The data below holds the lines to copy: everything from the line containing "Se -1.121 5.571 -10.473" to the line containing "Ga -0.097 3.797 -14.411", both ends included, set down exactly.

——

Relaxed structures: Ga8TeSe3S4

One point defect at a time was put into Ga8TeSe3S4: Se vacancy (site 1 of 3); Ga-on-Se antisite (site 2 of 3); Te-on-Se antisite (site 2 of 3). The perfect cell has 32 atoms. Its lattice was held, and the atoms relaxed.

Ga8TeSe3S4 (Pm), relaxed in r2SCAN+D3(BJ):
{"group": "Pm", "cell": {"a": 6.412, "b": 3.713, "c": 15.953, "beta": 90.6}, "sites": [["Ga", "1a", 0.0059, 0, 0.9161], ["Ga", "1a", 0.013, 0, 0.0689], ["Ga", "1a", 0.6566, 0, 0.5844], ["Ga", "1a", 0.6598, 0, 0.4323], ["Ga", "1b", 0.1556, 0.5, 0.4332], ["Ga", "1b", 0.1668, 0.5, 0.5852], ["Ga", "1b", 0.5047, 0.5, 0.9172], ["Ga", "1b", 0.5054, 0.5, 0.07], ["S", "1a", 0.3304, 0, 0.649], ["S", "1a", 0.6695, 0, 0.8543], ["S", "1b", 0.1707, 0.5, 0.8531], ["S", "1b", 0.1765, 0.5, 0.1325], ["Se", "1a", 0.6786, 0, 0.1433], ["Se", "1b", 0.8236, 0.5, 0.3604], ["Se", "1b", 0.8295, 0.5, 0.6576], ["Te", "1a", 0.3199, 0, 0.3425]]}

Ga8TeSe3S4 (Pm), relaxed in rVV10:
{"group": "Pm", "cell": {"a": 6.555, "b": 3.797, "c": 15.882, "beta": 90.62}, "sites": [["Ga", "1a", 0.1561, 0, 0.4315], ["Ga", "1a", 0.167, 0, 0.5872], ["Ga", "1a", 0.5043, 0, 0.9156], ["Ga", "1a", 0.5052, 0, 0.072], ["Ga", "1b", 0.0057, 0.5, 0.9141], ["Ga", "1b", 0.0127, 0.5, 0.0704], ["Ga", "1b", 0.6569, 0.5, 0.5861], ["Ga", "1b", 0.6598, 0.5, 0.4304], ["S", "1a", 0.1706, 0, 0.8499], ["S", "1a", 0.1761, 0, 0.1354], ["S", "1b", 0.331, 0.5, 0.6521], ["S", "1b", 0.6689, 0.5, 0.8513], ["Se", "1a", 0.8242, 0, 0.3566], ["Se", "1a", 0.8297, 0, 0.6615], ["Se", "1b", 0.6786, 0.5, 0.1474], ["Te", "1b", 0.3198, 0.5, 0.3386]]}

Ga8TeSe3S4 (Pm), relaxed in r2SCAN+D4:
{"group": "Pm", "cell": {"a": 6.415, "b": 3.715, "c": 16.007, "beta": 90.61}, "sites": [["Ga", "1a", 0.006, 0, 0.9163], ["Ga", "1a", 0.0131, 0, 0.0686], ["Ga", "1a", 0.6566, 0, 0.5843], ["Ga", "1a", 0.6597, 0, 0.4327], ["Ga", "1b", 0.1555, 0.5, 0.4335], ["Ga", "1b", 0.1667, 0.5, 0.5851], ["Ga", "1b", 0.5048, 0.5, 0.9173], ["Ga", "1b", 0.5056, 0.5, 0.0696], ["S", "1a", 0.3304, 0, 0.6486], ["S", "1a", 0.6695, 0, 0.8546], ["S", "1b", 0.1707, 0.5, 0.8535], ["S", "1b", 0.1767, 0.5, 0.1319], ["Se", "1a", 0.6787, 0, 0.1427], ["Se", "1b", 0.8234, 0.5, 0.361], ["Se", "1b", 0.8296, 0.5, 0.6573], ["Te", "1a", 0.3198, 0, 0.3431]]}

A neutral Se vacancy (site 1 of 3) in Ga8TeSe3S4 (Pm), 32-atom cell, relaxed in r2SCAN+D3(BJ):
31
Lattice="-6.4115 3.7133 -0.0339 6.4115 3.7133 0.0339 -0.0837 3.7133 -15.9528" pbc="T T T"
Ga -3.302 5.544 -14.735
Ga 3.109 5.595 -14.701
Ga -0.1 7.427 -14.658
Ga -0.087 3.713 -14.526
S -2.267 7.427 -13.729
S 0.981 5.595 -13.615
S 4.191 7.427 -13.599
S 0.981 9.258 -13.615
Se -1.121 5.571 -10.473
Se 5.29 5.569 -10.439
S 2.09 3.713 -10.318
S 2.091 7.427 -10.3
Ga -2.218 3.713 -9.303
Ga -5.367 5.575 -9.332
Ga 1.044 5.564 -9.298
Ga -2.224 7.427 -9.309
Ga -2.18 3.713 -6.875
Ga -5.422 5.576 -6.905
Ga 0.989 5.563 -6.871
Ga -2.182 7.427 -6.883
Se -1.131 5.573 -5.716
Se 5.28 5.567 -5.683
Te 2.066 3.713 -5.413
Te 2.053 7.427 -5.435
S 1.051 1.878 -2.16
Se -2.211 3.713 -2.239
S 1.051 5.549 -2.16
Ga 3.234 2.231 -1.209
Ga 3.234 5.196 -1.209
Ga -0.062 3.713 -1.14
Ga -5.988 3.713 -1.021

A neutral Se vacancy (site 1 of 3) in Ga8TeSe3S4 (Pm), 32-atom cell, relaxed in rVV10:
31
Lattice="-6.5546 3.7972 -0.0345 6.5546 3.7972 0.0345 -0.0874 3.7972 -15.8819" pbc="T T T"
Ga -3.36 5.68 -14.643
Ga 3.194 5.712 -14.608
Ga -0.099 7.594 -14.569
Ga -0.097 3.797 -14.411
S -2.299 7.594 -13.604
S 1.008 5.718 -13.513
S 4.284 7.594 -13.479
S 1.008 9.47 -13.513
Se -1.16 5.697 -10.493
Se 5.395 5.694 -10.458
S 2.124 3.797 -10.325
S 2.126 7.594 -10.305
Ga -2.279 3.797 -9.293
Ga -5.501 5.701 -9.323
Ga 1.053 5.69 -9.289
Ga -2.287 7.594 -9.301
Ga -2.244 3.797 -6.816
Ga -5.556 5.702 -6.848
Ga 0.998 5.69 -6.814
Ga -2.246 7.594 -6.828
Se -1.17 5.7 -5.632
Se 5.385 5.691 -5.598
Te 2.083 7.594 -5.352
Te 2.097 3.797 -5.33
Se -2.225 3.797 -2.321
S 1.091 1.912 -2.187
S 1.091 5.683 -2.187
Ga 3.349 2.254 -1.25
Ga 3.349 5.34 -1.25
Ga -0.041 3.797 -1.17
Ga 0.389 7.594 -1.005

A neutral Se vacancy (site 1 of 3) in Ga8TeSe3S4 (Pm), 32-atom cell, relaxed in r2SCAN+D4:
31
Lattice="-6.4149 3.7153 -0.0346 6.4149 3.7153 0.0346 -0.0853 3.7153 -16.0071" pbc="T T T"
Ga -3.306 5.548 -14.786
Ga 3.109 5.598 -14.752
Ga -0.102 7.431 -14.71
Ga -0.088 3.715 -14.577
S -2.27 7.431 -13.781
S 0.979 5.598 -13.667
S 4.192 7.431 -13.651
S 0.979 9.263 -13.667
Se -1.122 5.574 -10.503
Se 5.293 5.572 -10.468
S 2.091 3.715 -10.346
S 2.091 7.431 -10.329
Ga -5.371 5.578 -9.362
Ga -2.22 3.715 -9.333
Ga 1.044 5.568 -9.327
Ga -2.225 7.431 -9.34
Ga -2.183 3.715 -6.904
Ga -5.426 5.579 -6.933
Ga 0.989 5.567 -6.899
Ga -2.184 7.431 -6.912
Se -1.133 5.576 -5.747
Se 5.282 5.57 -5.712
Te 2.054 7.431 -5.461
Te 2.065 3.715 -5.441
S 1.052 1.879 -2.158
Se -2.213 3.715 -2.237
S 1.052 5.552 -2.158
Ga 3.235 2.231 -1.206
Ga 3.235 5.199 -1.206
Ga -0.063 3.715 -1.139
Ga -5.987 3.715 -1.019

A neutral Ga-on-Se antisite (site 2 of 3) in Ga8TeSe3S4 (Pm), 32-atom cell, relaxed in r2SCAN+D3(BJ):
32
Lattice="-6.4115 3.7133 -0.0339 6.4115 3.7133 0.0339 -0.0837 3.7133 -15.9528" pbc="T T T"
Ga -0.031 3.713 -14.585
Ga -3.243 5.57 -14.576
Ga 3.168 5.57 -14.588
Ga -0.031 7.427 -14.585
S 1.032 5.57 -13.579
S -2.173 7.445 -13.585
S 4.238 7.408 -13.551
S 1.013 9.283 -13.551
Se -1.152 5.57 -10.575
S 2.046 3.725 -10.455
S 2.046 7.415 -10.455
Ga 5.262 5.57 -10.103
Ga -5.294 5.57 -9.464
Ga -2.348 3.8 -9.398
Ga 1.018 5.57 -9.386
Ga -2.348 7.339 -9.398
Ga -2.252 3.751 -6.959
Ga -5.392 5.57 -7.014
Ga -2.252 7.389 -6.959
Ga 0.971 5.57 -6.946
Se 5.257 5.57 -5.862
Se -1.149 5.57 -5.786
Te 2.01 3.717 -5.463
Te 2.01 7.423 -5.463
Se -2.067 3.706 -2.262
Se 4.345 3.721 -2.228
S 1.131 1.857 -2.073
S 1.139 5.57 -2.066
Ga 0.086 3.714 -1.068
Ga -3.164 5.57 -1.105
Ga 0.086 7.426 -1.068
Ga 3.247 5.57 -1.042

A neutral Ga-on-Se antisite (site 2 of 3) in Ga8TeSe3S4 (Pm), 32-atom cell, relaxed in rVV10:
32
Lattice="-6.5546 3.7972 -0.0345 6.5546 3.7972 0.0345 -0.0874 3.7972 -15.8819" pbc="T T T"
Ga -0.033 3.797 -14.486
Ga -3.318 5.696 -14.465
Ga 3.236 5.696 -14.493
Ga -0.033 7.595 -14.486
S 1.054 5.696 -13.465
S -2.219 7.624 -13.464
S 4.335 7.565 -13.429
S 1.024 9.493 -13.427
Se -1.182 5.696 -10.56
S 2.101 3.812 -10.431
Ga 5.385 5.696 -10.377
S 2.101 7.579 -10.431
Ga -5.462 5.696 -9.474
Ga -2.366 3.828 -9.387
Ga 1.038 5.696 -9.357
Ga -2.366 7.563 -9.387
Ga -5.548 5.696 -6.96
Ga -2.293 3.811 -6.888
Ga 0.989 5.696 -6.873
Ga -2.293 7.581 -6.888
Se -1.182 5.696 -5.7
Se 5.372 5.696 -5.719
Te 2.05 3.794 -5.38
Te 2.05 7.598 -5.38
Se -2.113 3.79 -2.312
Se 4.442 3.804 -2.278
S 1.154 1.899 -2.105
S 1.163 5.696 -2.1
Ga 0.086 3.799 -1.087
Ga -3.236 5.696 -1.129
Ga 3.319 5.696 -1.06
Ga 0.086 7.592 -1.087

A neutral Ga-on-Se antisite (site 2 of 3) in Ga8TeSe3S4 (Pm), 32-atom cell, relaxed in r2SCAN+D4:
32
Lattice="-6.4149 3.7153 -0.0346 6.4149 3.7153 0.0346 -0.0853 3.7153 -16.0071" pbc="T T T"
Ga -0.033 3.715 -14.636
Ga -3.247 5.573 -14.628
Ga 3.168 5.573 -14.638
Ga -0.033 7.431 -14.636
S 1.03 5.573 -13.63
S -2.177 7.448 -13.637
S 4.238 7.413 -13.602
S 1.011 9.288 -13.603
Se -1.153 5.573 -10.607
S 2.046 3.727 -10.486
S 2.046 7.419 -10.486
Ga 5.265 5.573 -10.129
Ga -5.296 5.573 -9.495
Ga -2.35 3.803 -9.43
Ga 1.018 5.573 -9.417
Ga -2.35 7.342 -9.43
Ga -2.254 3.753 -6.99
Ga -5.394 5.573 -7.044
Ga 0.971 5.573 -6.976
Ga -2.254 7.393 -6.99
Se 5.259 5.573 -5.894
Se -1.15 5.573 -5.817
Te 2.011 3.72 -5.492
Te 2.011 7.426 -5.492
Se -2.068 3.708 -2.258
Se 4.347 3.722 -2.223
S 1.132 1.858 -2.069
S 1.139 5.573 -2.062
Ga 0.086 3.716 -1.065
Ga -3.166 5.573 -1.102
Ga 0.086 7.43 -1.065
Ga 3.248 5.573 -1.039

A neutral Te-on-Se antisite (site 2 of 3) in Ga8TeSe3S4 (Pm), 32-atom cell, relaxed in r2SCAN+D3(BJ):
32
Lattice="-6.4115 3.7133 -0.0339 6.4115 3.7133 0.0339 -0.0837 3.7133 -15.9528" pbc="T T T"
Ga -3.25 5.57 -14.706
Ga 3.156 5.57 -14.651
Ga -0.034 3.718 -14.65
Ga -0.034 7.422 -14.65
S -2.193 7.419 -13.687
S 4.218 7.435 -13.653
S 1.034 9.283 -13.651
S 1.025 5.57 -13.626
Te 5.261 5.57 -10.63
Se -1.155 5.57 -10.445
S 2.064 3.711 -10.289
S 2.064 7.429 -10.289
Ga -2.272 3.744 -9.273
Ga -5.358 5.57 -9.308
Ga 1.016 5.57 -9.282
Ga -2.272 7.395 -9.273
Ga -2.22 3.722 -6.855
Ga -5.443 5.57 -6.892
Ga 0.959 5.57 -6.86
Ga -2.22 7.418 -6.855
Se -1.157 5.57 -5.696
Se 5.252 5.57 -5.686
Te 2.02 3.716 -5.404
Te 2.02 7.424 -5.404
Se -2.069 3.716 -2.331
Se 4.343 3.71 -2.297
S 1.121 1.857 -2.141
S 1.116 5.57 -2.139
Ga -3.177 5.57 -1.167
Ga 0.08 3.711 -1.131
Ga 3.236 5.57 -1.147
Ga 0.08 7.429 -1.131

A neutral Te-on-Se antisite (site 2 of 3) in Ga8TeSe3S4 (Pm), 32-atom cell, relaxed in rVV10:
32
Lattice="-6.5546 3.7972 -0.0345 6.5546 3.7972 0.0345 -0.0874 3.7972 -15.8819" pbc="T T T"
Ga -3.328 5.696 -14.615
Ga 3.22 5.696 -14.557
Ga -0.039 3.803 -14.549
Ga -0.039 7.589 -14.549
S -2.249 7.585 -13.579
S 1.045 5.696 -13.509
S 4.305 7.604 -13.544
S 1.056 9.493 -13.539
Te -1.176 9.493 -10.67
Se -1.181 5.696 -10.466
S 2.114 3.793 -10.296
S 2.114 7.598 -10.296
Ga -2.321 3.831 -9.261
Ga -5.475 5.696 -9.301
Ga 1.04 5.696 -9.277
Ga -2.321 7.561 -9.261
Ga -2.269 3.808 -6.797
Ga -5.558 5.696 -6.838
Ga 0.985 5.696 -6.806
Ga -2.269 7.584 -6.797
Se -1.176 5.696 -5.613
Se 5.373 5.696 -5.606
Te 2.064 3.8 -5.322
Te 2.064 7.591 -5.322
Se -2.116 3.801 -2.381
Se 4.439 3.793 -2.347
S 1.141 1.899 -2.174
S 1.135 5.696 -2.172
Ga -3.252 5.696 -1.191
Ga 3.304 5.696 -1.172
Ga 0.077 3.795 -1.146
Ga 0.078 7.597 -1.146

A neutral Te-on-Se antisite (site 2 of 3) in Ga8TeSe3S4 (Pm), 32-atom cell, relaxed in r2SCAN+D4:
32
Lattice="-6.4149 3.7153 -0.0346 6.4149 3.7153 0.0346 -0.0853 3.7153 -16.0071" pbc="T T T"
Ga -3.253 5.573 -14.758
Ga -0.036 3.72 -14.703
Ga 3.157 5.573 -14.704
Ga -0.036 7.426 -14.703
S 1.024 5.573 -13.681
S -2.195 7.423 -13.74
S 4.219 7.438 -13.706
S 1.032 9.288 -13.705
Te 5.263 5.573 -10.661
Se -1.156 5.573 -10.473
S 2.064 3.713 -10.315
S 2.064 7.433 -10.315
Ga -2.273 3.746 -9.302
Ga -5.363 5.573 -9.337
Ga 1.016 5.573 -9.309
Ga -2.273 7.4 -9.302
Ga -2.222 3.723 -6.883
Ga -5.448 5.573 -6.919
Ga 0.959 5.573 -6.885
Ga -2.222 7.423 -6.883
Se -1.159 5.573 -5.725
Se 5.253 5.573 -5.712
Te 2.02 3.717 -5.43
Te 2.02 7.428 -5.43
Se -2.07 3.718 -2.331
Se 4.345 3.712 -2.297
S 1.122 1.858 -2.141
S 1.118 5.573 -2.139
Ga -3.179 5.573 -1.167
Ga 0.08 3.713 -1.131
Ga 3.238 5.573 -1.146
Ga 0.08 7.433 -1.131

——

* [Problem solution]:
Se -1.121 5.571 -10.473
Se 5.29 5.569 -10.439
S 2.09 3.713 -10.318
S 2.091 7.427 -10.3
Ga -2.218 3.713 -9.303
Ga -5.367 5.575 -9.332
Ga 1.044 5.564 -9.298
Ga -2.224 7.427 -9.309
Ga -2.18 3.713 -6.875
Ga -5.422 5.576 -6.905
Ga 0.989 5.563 -6.871
Ga -2.182 7.427 -6.883
Se -1.131 5.573 -5.716
Se 5.28 5.567 -5.683
Te 2.066 3.713 -5.413
Te 2.053 7.427 -5.435
S 1.051 1.878 -2.16
Se -2.211 3.713 -2.239
S 1.051 5.549 -2.16
Ga 3.234 2.231 -1.209
Ga 3.234 5.196 -1.209
Ga -0.062 3.713 -1.14
Ga -5.988 3.713 -1.021

A neutral Se vacancy (site 1 of 3) in Ga8TeSe3S4 (Pm), 32-atom cell, relaxed in rVV10:
31
Lattice="-6.5546 3.7972 -0.0345 6.5546 3.7972 0.0345 -0.0874 3.7972 -15.8819" pbc="T T T"
Ga -3.36 5.68 -14.643
Ga 3.194 5.712 -14.608
Ga -0.099 7.594 -14.569
Ga -0.097 3.797 -14.411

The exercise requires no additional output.